Those islands and the state of Guyana are trapped in this cycle of unending violence. Literally, there are children with guns. The whole Boodram family moved into the tiny village where I grew up, and from where I won a scholarship to one of the leading grammar schools on the island. They transformed it into a hell-hole. One of my younger brothers was released from a four-year sentence in a local prison only weeks ago. The word "hit" has gained a new meaning. Any serious problem, and members of the middle classes, who can afford the fees, pay for some gangster to administer justice.
I went to the funeral of a dear friend, Indian Joe, a few days ago.
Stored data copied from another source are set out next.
Neural-network predictions.

ML-r²SCAN with HSE06 band edges run on Sr₂GeO₄ (I4/mmm), Srᵢ, in the growth regime where the defect forms most readily (remark: further charges may be stable) finished: formation energy with Fermi level in mid gap = 5.04 eV
ML-r²SCAN with HSE06 band edges run on Sr₄SiN₄ (P2₁/c), Sm_Sr, in the growth regime where the defect forms most readily (remark: further charges may be stable) finished: formation energy with Fermi level in mid gap = -0.19 eV
ML-r²SCAN+rVV10 with HSE06 band edges run on YHSe₂O₆ (Cc), Vac_O, in the growth regime where the defect forms most readily (remark: further charges may be stable) finished: formation energy with Fermi level in mid gap = 1.74 eV
ML-r²SCAN with HSE06 band edges run on Ga7Ag2Ge3BTe13 (I-4), Si on Te's site, in the growth that favours it most (remark: further charges may be stable) finished: formation energy with Fermi level in mid gap = 1.78 eV
an ML model of the study of a defect (r²SCAN+rVV10, against HSE06's band edges) run on Y₆CaCs₁₃I₃₃ (P2₁2₁2₁), Hᵢ (remark: further charges may be stable) finished: defect's formation energy in mid-gap, under the growth that favours it = 1.83 eV
ML-r²SCAN with HSE06 band edges run on AlAs (F-43m), Asᵢ, in the growth regime where the defect forms most readily (remark: further charges may be stable) finished: formation energy with Fermi level in mid gap = 3.59 eV
ML-r²SCAN with HSE06 band edges run on ZnHg₃S₄ (P-43m), Vac_S, in the growth regime where the defect forms most readily (remark: further charges may be stable) finished: formation energy with Fermi level in mid gap = 0.61 eV
ML-r²SCAN+rVV10 with HSE06 band edges run on Nb₃Pa₂Cs₁₅Se₂₀ (Pnma), C_Se, in the growth regime where the defect forms most readily (remark: further charges may be stable) finished: formation energy with Fermi level in mid gap = 4.19 eV
ML-r²SCAN with HSE06 band edges run on RuSi (P2₁3), Sb_Si, in the growth regime where the defect forms most readily (remark: further charges may be stable) finished: formation energy with Fermi level in mid gap = 1.49 eV
ML-r²SCAN+rVV10 with HSE06 band edges run on La₂AsS₂ (C2/m), Vac_As, in the growth regime where the defect forms most readily (remark: further charges may be stable) finished: formation energy with Fermi level in mid gap = 1.04 eV
ML-r²SCAN+rVV10 with HSE06 band edges run on SnMgSb₂ (I-42d), Fe_Sn, in the growth regime where the defect forms most readily (remark: further charges may be stable) finished: formation energy with Fermi level in mid gap = 1.55 eV
ML-r²SCAN with HSE06 band edges run on BaSi(PO4)2 (C2/m), Ba on Si's site, in the growth that favours it most (remark: further charges may be stable) finished: formation energy with Fermi level in mid gap = 4.09 eV
an ML model of the study of a defect (r²SCAN+rVV10, against HSE06's band edges) run on WSe₂ (P6₃/mmc), Cl_Se (remark: further charges may be stable) finished: defect's formation energy in mid-gap, under the growth that favours it = 1.24 eV
ML-r²SCAN with HSE06 band edges run on AlLu₃O₆ (Cmc2₁), S_O, in the growth regime where the defect forms most readily (remark: further charges may be stable) finished: formation energy with Fermi level in mid gap = 1.93 eV
ML-r²SCAN+rVV10 with HSE06 band edges run on Al₂GaAs₃ (Cc), Alᵢ, in the growth regime where the defect forms most readily (remark: further charges may be stable) finished: formation energy with Fermi level in mid gap = 3.45 eV
ML-r²SCAN with HSE06 band edges run on InSbO4 (C2/c), Mn on In's site, in the growth that favours it most (remark: further charges may be stable) finished: formation energy with Fermi level in mid gap = 0.49 eV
{"formula": "LaTaSe4", "sg": "I41/a", "xc": "ML-G0W0 with spin-orbit coupling", "estimated band gap [eV]": 1.9}
{"formula": "bilayer HfGeTe₄", "xc": "ML-r2SCAN+rVV10", "remark": "this method failed a lab check", "work of separation W_sep [J m⁻²]": 0.35}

ML-r2SCAN gives ZnVO3 (#2) a modulus of elasticity in shear of 55 GPa.
ML-r2SCAN predicts that a dilute Ni solute in Ru (P63/mmc) has an enthalpy of solution from the pure element of 0.5 eV.
ML-HSE06 + SOC predicts that the GaAs0.5625Sb0.4375–In0.1875Al0.8125As heterointerface, pseudomorphic on GaAs(001) (remark: this method failed a lab check) has a valence band offset ΔE_v (positive if lower in the second layer) of 1.0 eV.
ML-RPBE predicts that the (310) facet of Ba3PdCd3 (#12) has a RPBE adsorption energy of CO of -0.8 eV.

We grew up as young men in Port of Spain, the Trinidadian capital. It was the late 1950s and early 1960s, and we lived in a world of gangs implanted through the cinema, directly from America. We were "good fellas" in a sea of unemployment and mild debauchery. Indian Joe and I were renegades who looked overseas for salvation - to America or Britain.
On the evening following the funeral, a voice shouted from the street, "Colonel, Colonel", which is a nickname used among a small group of my friends. I went to the door directly from the bathroom with a towel wrapped round my waist. Neil stood on the pavement and announced that Carlton was dead, shot in the chest, after two blasts from a pistol. It was a robbery. He was on his way home at one in the morning, inches away from his door, in the company of a friend. Two masked young men came up to him and demanded money. The friend ran off. Carlton emptied his pocket of 12 Trinidadian dollars, equivalent to £1.40. The bandits blew him away. Carlton died with ten dollars in one hand and two dollars in the other.
He was born in that street with his brothers and sisters, all of whom toddled along the pavement, their hands in the steel grip of their grandmother, Ella, who was of Spanish origin and came from Venezuela.
Carlton and I struck up a friendship quite early. He had an unusually soft voice, not that torrid scream you often find in the ghetto. He was always immaculately clean, his clothes sharply pressed. I remember that every seam was in place the day he began his apprenticeship, when we walked the street together to the National Electricity Board. I was on holiday from school, and daily I'd meet him and walk with him to work. I was curious about this business called "apprenticeship" and what was involved. We became very good friends, part of a gang called Renegades, with its headquarters in Basilon Street, the same street where he eventually died. He loved my sister to bits and I would carry messages to and fro.
I came to London; he went to New York. But he did not wish to serve in the US army during the Vietnam war. He returned to Trinidad. He remained a loner, with that quiet voice of his and that winning smile.
I detail the social character because, when someone like Carlton dies, it tells you that a society has sunk into an almost irretrievable morass of violent behaviour. His murderers may have fallen from the womb of someone who knew him or who followed his footsteps from the day he was born. They could have been the grandchildren of his friends.
No one expects the police to do anything about it. I phoned a friend in the police force who simply explained: "He was in the wrong place at the wrong time." The Caribbean is reduced to an eye for a lingering eye and a molar for a tenacious molar.